From: "Ilpo Järvinen" <ilpo.jarvinen@linux.intel.com>
To: "guanghui.fgh" <guanghuifeng@linux.alibaba.com>
Cc: bhelgaas <bhelgaas@google.com>,
linux-pci <linux-pci@vger.kernel.org>,
kanie <kanie@linux.alibaba.com>,
alikernel-developer <alikernel-developer@linux.alibaba.com>
Subject: Re: [PATCH] PCI: Fix PCIe SBR dev/link wait error
Date: Wed, 26 Nov 2025 16:47:56 +0200 (EET) [thread overview]
Message-ID: <2e3a1e6b-40ae-3878-e237-fb9032796af8@linux.intel.com> (raw)
In-Reply-To: <6b654498-f43f-4772-aad8-d84798d25107.guanghuifeng@linux.alibaba.com>
[-- Attachment #1: Type: text/plain, Size: 11084 bytes --]

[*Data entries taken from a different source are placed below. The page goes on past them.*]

Os -6.359 6.119 9.096
Os -2.12 6.119 9.096
Os 2.12 6.119 9.096
Os 6.359 6.119 9.096
Os 10.598 6.119 9.096
Os -4.239 9.79 9.096
Os 0 9.79 9.096
Os 4.239 9.79 9.096
Al 0 0 9.961
Al -6.359 3.671 9.961
Al -2.12 3.671 9.961
Al 2.12 3.671 9.961
Al 6.359 3.671 9.961
Al -8.479 7.343 9.961
Al -4.239 7.343 9.961
Al 0 7.343 9.961
Al 4.239 7.343 9.961
Al 8.479 7.343 9.961
Al -2.12 11.014 9.961
Al 2.12 11.014 9.961
Os -8.478 4.896 10.737
Os -2.116 1.224 10.809
Os -4.234 4.9 10.826
Os -0.001 4.889 10.831
Os 4.241 4.899 10.809
Os 8.473 4.897 10.832
Os -10.599 8.563 10.824
Os -6.353 8.569 10.826
Os -2.129 8.561 10.808
Os 2.125 8.564 10.838
Os 6.355 8.568 10.823
Os 0 12.244 10.838
Al -4.244 2.455 11.642
Al -6.366 6.115 11.619
Al -8.475 9.783 11.642
Al 0 2.446 11.687
Al -10.583 6.127 11.684
Al -2.106 6.119 11.697
Al 2.115 6.109 11.671
Al 6.357 6.121 11.687
Al 10.587 6.121 11.672
Al -4.232 9.803 11.697
Al -0.016 9.782 11.658
Al 4.253 9.8 11.684
Os -2.121 3.671 12.508
Os 2.124 3.662 12.502
Os 6.357 3.671 12.508
Os -4.244 7.34 12.49
Os 0.021 7.341 12.52
Os 4.225 7.338 12.508
Os 8.472 7.353 12.502
Os -2.112 11.034 12.52
Os 2.078 10.991 12.525
Os -0.011 14.677 12.508
Os -6.306 3.69 12.704
Os -8.437 7.38 12.704
Al 4.17 12.198 13.137
Al -2.136 1.244 13.391
Al -4.221 4.949 13.442
Al -0.006 4.89 13.446
Al 4.248 4.872 13.391
Al 8.47 4.893 13.447
Al -10.632 8.534 13.421
Al -6.304 8.555 13.442
Al -2.136 8.557 13.372
Al 6.312 8.554 13.42
Al 2.165 8.599 13.483
Al 0.05 12.262 13.481
Os 4.237 2.455 14.176
Os -6.532 6.019 14.169
Os 2.156 6.106 14.244
Os 10.606 6.159 14.245
Os -0.046 9.766 14.228
Os 8.482 9.784 14.175
Os -0.01 2.419 14.271
Os -10.467 6.061 14.301
Os 6.328 6.126 14.271
Os -2.131 6.153 14.293
Os -4.217 9.764 14.292
Os 4.255 9.934 14.302
Al 2.113 3.64 15.03
Al -2.144 3.696 15.033
Al -4.404 7.248 15.014
Al 8.447 7.352 15.03
Al 4.211 7.479 15.048
Al -6.348 10.983 15.034
Al 0.103 14.595 15.048
Al 0.08 7.343 15.058
Al 1.992 10.94 15.11
Al -2.084 11.085 15.058
Al -8.452 4.911 15.618

A slab (96 Al and 80 Os atoms), relaxed in r2SCAN with the first 80 atoms held:
176
Lattice="-8.4787 14.6855 0 -16.9573 0 0 0 0 24" pbc="T T F"
Al -16.957 2.448 6.5
Al -12.718 2.448 6.5
Al -8.479 2.448 6.5
Al -4.239 2.448 6.5
Al -19.077 6.119 6.5
Al -14.838 6.119 6.5
Al -10.598 6.119 6.5
Al -6.359 6.119 6.5
Al -21.197 9.79 6.5
Al -16.957 9.79 6.5
Al -12.718 9.79 6.5
Al -8.479 9.79 6.5
Al -23.316 13.462 6.5
Al -19.077 13.462 6.5
Al -14.838 13.462 6.5
Al -10.598 13.462 6.5
Os -12.718 0 7.365
Os -8.479 0 7.365
Os -4.239 0 7.365
Os 0 0 7.365
Os -14.838 3.671 7.365
Os -10.598 3.671 7.365
Os -6.359 3.671 7.365
Os -2.12 3.671 7.365
Os -16.957 7.343 7.365
Os -12.718 7.343 7.365
Os -8.479 7.343 7.365
Os -4.239 7.343 7.365
Os -19.077 11.014 7.365
Os -14.838 11.014 7.365
Os -10.598 11.014 7.365
Os -6.359 11.014 7.365
Al -14.838 1.224 8.231
Al -10.598 1.224 8.231
Al -6.359 1.224 8.231
Al -2.12 1.224 8.231
Al -16.957 4.895 8.231
Al -12.718 4.895 8.231
Al -8.479 4.895 8.231
Al -4.239 4.895 8.231
Al -19.077 8.566 8.231
Al -14.838 8.566 8.231
Al -10.598 8.566 8.231
Al -6.359 8.566 8.231
Al -21.197 12.238 8.231
Al -16.957 12.238 8.231
Al -12.718 12.238 8.231
Al -8.479 12.238 8.231
Os -16.957 2.448 9.096
Os -12.718 2.448 9.096
Os -8.479 2.448 9.096
Os -4.239 2.448 9.096
Os -19.077 6.119 9.096
Os -14.838 6.119 9.096
Os -10.598 6.119 9.096
Os -6.359 6.119 9.096
Os -21.197 9.79 9.096
Os -16.957 9.79 9.096
Os -12.718 9.79 9.096
Os -8.479 9.79 9.096
Os -23.316 13.462 9.096
Os -19.077 13.462 9.096
Os -14.838 13.462 9.096
Os -10.598 13.462 9.096
Al -12.718 0 9.961
Al -8.479 0 9.961
Al -4.239 0 9.961
Al 0 0 9.961
Al -14.838 3.671 9.961
Al -10.598 3.671 9.961
Al -6.359 3.671 9.961
Al -2.12 3.671 9.961
Al -16.957 7.343 9.961
Al -12.718 7.343 9.961
Al -8.479 7.343 9.961
Al -4.239 7.343 9.961
Al -19.077 11.014 9.961
Al -14.838 11.014 9.961
Al -10.598 11.014 9.961
Al -6.359 11.014 9.961
Os -14.838 1.224 10.828
Os -10.598 1.224 10.828
Os -6.359 1.224 10.828
Os -2.12 1.224 10.828
Os -16.957 4.895 10.828
Os -12.718 4.895 10.828
Os -8.479 4.895 10.828
Os -4.239 4.895 10.828
Os -19.077 8.566 10.828
Os -14.838 8.566 10.828
Os -10.598 8.566 10.828
Os -6.359 8.566 10.828
Os -21.197 12.238 10.828
Os -16.957 12.238 10.828
Os -12.718 12.238 10.828
Os -8.479 12.238 10.828
Al -16.957 2.448 11.675
Al -12.718 2.448 11.675
Al -8.479 2.448 11.675
Al -4.239 2.448 11.675
Al -19.077 6.119 11.675
Al -14.838 6.119 11.675
Al -10.598 6.119 11.675
Al -6.359 6.119 11.675
Al -21.197 9.79 11.675
Al -16.957 9.79 11.675
Al -12.718 9.79 11.675
Al -8.479 9.79 11.675
Al -23.316 13.462 11.675
Al -19.077 13.462 11.675
Al -14.838 13.462 11.675
Al -10.598 13.462 11.675
Os -12.718 0 12.515
Os -8.479 0 12.515
Os -4.239 0 12.515
Os 0 0 12.515
Os -14.838 3.671 12.515
Os -10.598 3.671 12.515
Os -6.359 3.671 12.515
Os -2.12 3.671 12.515
Os -16.957 7.343 12.515
Os -12.718 7.343 12.515
Os -8.479 7.343 12.515
Os -4.239 7.343 12.515
Os -19.077 11.014 12.515
Os -14.838 11.014 12.515
Os -10.598 11.014 12.515
Os -6.359 11.014 12.515
Al -14.838 1.224 13.433
Al -10.598 1.224 13.433
Al -6.359 1.224 13.433
Al -2.12 1.224 13.433
Al -16.957 4.895 13.433
Al -12.718 4.895 13.433
Al -8.479 4.895 13.433
Al -4.239 4.895 13.433
Al -19.077 8.566 13.433
Al -14.838 8.566 13.433
Al -10.598 8.566 13.433
Al -6.359 8.566 13.433
Al -21.197 12.238 13.433
Al -16.957 12.238 13.433
Al -12.718 12.238 13.433
Al -8.479 12.238 13.433
Os -16.957 2.448 14.257
Os -12.718 2.448 14.257
Os -8.479 2.448 14.257
Os -4.239 2.448 14.257
Os -19.077 6.119 14.257
Os -14.838 6.119 14.257
Os -10.598 6.119 14.257
Os -6.359 6.119 14.257
Os -21.197 9.79 14.257
Os -16.957 9.79 14.257
Os -12.718 9.79 14.257
Os -8.479 9.79 14.257
Os -23.316 13.462 14.257
Os -19.077 13.462 14.257
Os -14.838 13.462 14.257
Os -10.598 13.462 14.257
Al -12.718 0 15.063
Al -8.479 0 15.063
Al -4.239 0 15.063
Al 0 0 15.063
Al -14.838 3.671 15.063
Al -10.598 3.671 15.063
Al -6.359 3.671 15.063
Al -2.12 3.671 15.063
Al -16.957 7.343 15.063
Al -12.718 7.343 15.063
Al -8.479 7.343 15.063
Al -4.239 7.343 15.063
Al -19.077 11.014 15.063
Al -14.838 11.014 15.063
Al -10.598 11.014 15.063
Al -6.359 11.014 15.063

On Wed, 26 Nov 2025, guanghui.fgh wrote:
> Refer to the previous email discussion replies:
>
> 1. When a multifunction device is connected to a PCIe slot that supports hotplug,
> during the passthrogh device to guest process based on VFIO, some devices
> need to perform a hot reset to initialize the device:
> vfio_pci_dev_set_hot_reset ---> __pci_reset_slot/__pci_reset_bus --->
> pci_bridge_secondary_bus_reset ---> pci_bridge_wait_for_secondary_bus.
>
> After __pci_reset_slot/__pci_reset_bus calls pci_bridge_wait_for_secondary_bus,
> the device will be restored via pci_dev_restore.
...and then they call to pci_slot_restore_locked()/pci_bus_restore_locked()
that do recursively wait + restore config spaces since the commit
3e40aa29d47e ("PCI: Wait for Link before restoring Downstream Buses").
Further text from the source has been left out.